Welp, that happened. Unfortunately.
It's always interesting to see how an author fares as a solo act when for so long she has been part of a team-- and a rather popular team, at that. I wanted to know if I'd like Margaret Stohl's writing on its own, not because I was such a huge fan of Beautiful Creatures, but because I was not. I was expressly indifferent (even antagonistic, sometimes) toward that series and toward MC Ethan in particular, and I wanted this to be more up my alley. I wanted to like a story told by Margie Stohl because I have met her and she is awesome.
Alas, you don't always get what you want.
It's hard to review Icons because it didn't really even feel like a story to me. It felt like a bunch of characters thrown into a situation they didn't understand, with some people tossing facts at them until suddenly they think they've got it all figured out. I, however, still don't have anything figured out. What are the Icons, exactly? Why did the House of Lords come? Why are they called that? Why does the Embassy work with them? What are they doing that is so horrible it incites a Rebellion, and why have they gotten away with it for so long? What does any of it have to do with Dol's and Ro's and Tima's and Lucas's powers?* These questions should have been answered in book one. Book two should be about progressing the story along, not filling us in on the background information that the first book left out. This book does a horrible job of explaining itself, to the point where I was so confused I felt like I was trying to swim to the surface of the ocean with no knowledge of which direction was up. I wanted to just give up, stop swimming, see if maybe I'd float to the top somehow despite the fact that I'd been down so long that all the air was gone from my lungs. Holy extended metaphor, Batman. I'm just trying to give you a sense of how I felt reading this book-- that it was neverending and even a little suffocating.
[*It's possible that if I read the book again, I'd find the answers to at least some of these questions. But I am not going down the read-a-book-a-second-time-to-see-if-you-like-it-better road again.]
I haven't read very many alien books, so I can't tell you which ones come out on top of this one, but I can tell you that there are many of them. Even as someone whose experience with alien books pretty much starts and ends with The Host, the concept behind Icons did not seem groundbreaking to me. Coupled with the snoozefest of a narrator and the barely-interesting other main characters, that pretty much makes this a no-go for me. I didn't like it.

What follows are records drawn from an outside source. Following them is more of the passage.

Calculations on the (110) face of RhNiAl2 in Fm-3m (film thickness 16.6 Å) with DFT-HSE06 yield a work function φ of 4.92 eV.
With LDA+U, we obtain for the (11-20) surface of RbAmO2F2 in R-3m (6.3 Å film) a max. atomic spin moment ms of 3.527 μB.
With rev-vdW-DF2, we obtain for the neutral Nb vacancy (V_Nb) in TiNbAl2 in P4/mmm (32 atoms per supercell) an electronic DOS in a window of about ±0.4 eV centered on the Fermi energy of 0.658 states/eV per atom.
With DFT-HSE06, we obtain for the (100) face of Ca2CuF8 in C2/m (film thickness 4.4 Å) a calculated energy gap of 2.23 eV.
Calculations on Co substituting for Pt (Co_Pt) in half-Heusler CePtBi (1 out of 8) with DFT-PBEsol yield an electronic DOS in a window of about ±0.4 eV centered on the Fermi energy of 2.434 states/eV per atom, a spin polarisation of the electronic states near the Fermi level of 66.67 %, a net spin magnetization integrated over the cell of 6.686 μB and a max. atomic spin moment ms of 0.747 μB.
Calculations on the neutral Se vacancy (V_Se) in Ga2SSe2 in Imm2 (45 atoms per supercell) with evGW0@PBEsol yield a calculated largest energy gap near the Fermi level of 2.510 eV and a calculated gap between the highest occupied and lowest unoccupied levels of 2.510 eV.
With v2-sregTM, we obtain for Au3InAl in P2_1/m an electronic DOS in a window of about ±0.2 eV centered on the Fermi energy of 0.278 states/eV per atom.
Calculations on Ti2Pt2InBi in I-42d with rMS-RPBEl yield a hole conductivity effective mass (directional harmonic mean) of 0.711 m_0.
Calculations on a neutral Sc-on-Hf antisite defect (Sc_Hf) in ScHf2Co4Si4 in C2/m (pure-element reservoirs, 33-atom supercell) with r2SCAN+rVV10 (remark: doubtful: it includes the strain energy of another functional's geometry) yield an E_f of 0.28 eV.
Calculations on the (11-20) face of NaBeP in P-6m2 (film thickness 20.1 Å) with HSE12s yield a calculated direct band gap of 1.633 eV.
With DFT-PBEsol, we obtain for the neutral Ge vacancy (V_Ge) in LaZnRhGe2 in I-4m2 (pure-element reservoirs, 25-atom supercell) an E_f of 1.61 eV.
Calculations on Sc5AuAl4 in P4/mmm with HSEsol (remark: doubtful) yield an electronic DOS in a window of about ±0.2 eV centered on the Fermi energy of 0.420 states/eV per atom.
Calculations on the (001) face of vanadium trioxide in C2/m (film thickness 12.9 Å) with DFT-r2SCAN (remark: doubtful: the cells may be in different spin or electronic states, so their differences needn't come from the stated change) yield a γ_surf of 0.00 J/m2.
Calculations on the (010) face of V3C in Pnma (film thickness 9.8 Å) with SevenNet-l3i5 (machine-learned potential) yield a γ_surf of 3.11 J/m2.
Calculations on Co2NiAl5 in R-3m with SCAN+rVV10 yield an electronic DOS in a window of about ±0.4 eV centered on the Fermi energy of 0.524 states/eV per atom, a spin polarisation of the electronic states near the Fermi level of -33.39 % and a max. atomic spin moment ms of 1.732 μB.
Calculations on As substituting for Se (As_Se) (site 4 of 5) in Zr2Pt3Se10 in P-3m1 (1 out of 30) with HSE06+D3(BJ) yield a substitution energy E_sub of 1.77 eV.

I give this two stars because I did start to care a little about the characters toward the end. Lucas, especially. I have a soft spot for the morally confused, the ones who are torn between two different versions of right and wrong. Dol got a whole lot more empowered and became less of a looking glass in the last few chapters, too, at which point I breathed a sigh of relief. I saw what Ro and Lucas saw in her (and no, you're not going to see me complaining about the love triangle. They happen; get over it). Also I was told Ro underwent some kind of "change" that made him more endearing, but I would've preferred to be shown this change, because I don't actually know what it was. And Tima-- well, Tima was always pretty awesome. If a little obsessive and weird.
Can't say I'd recommend this one for fans of alien invasions; instead, I predict that I'll end up recommending The 5th Wave, which grabbed me more in the first page than Icons did in the whole book.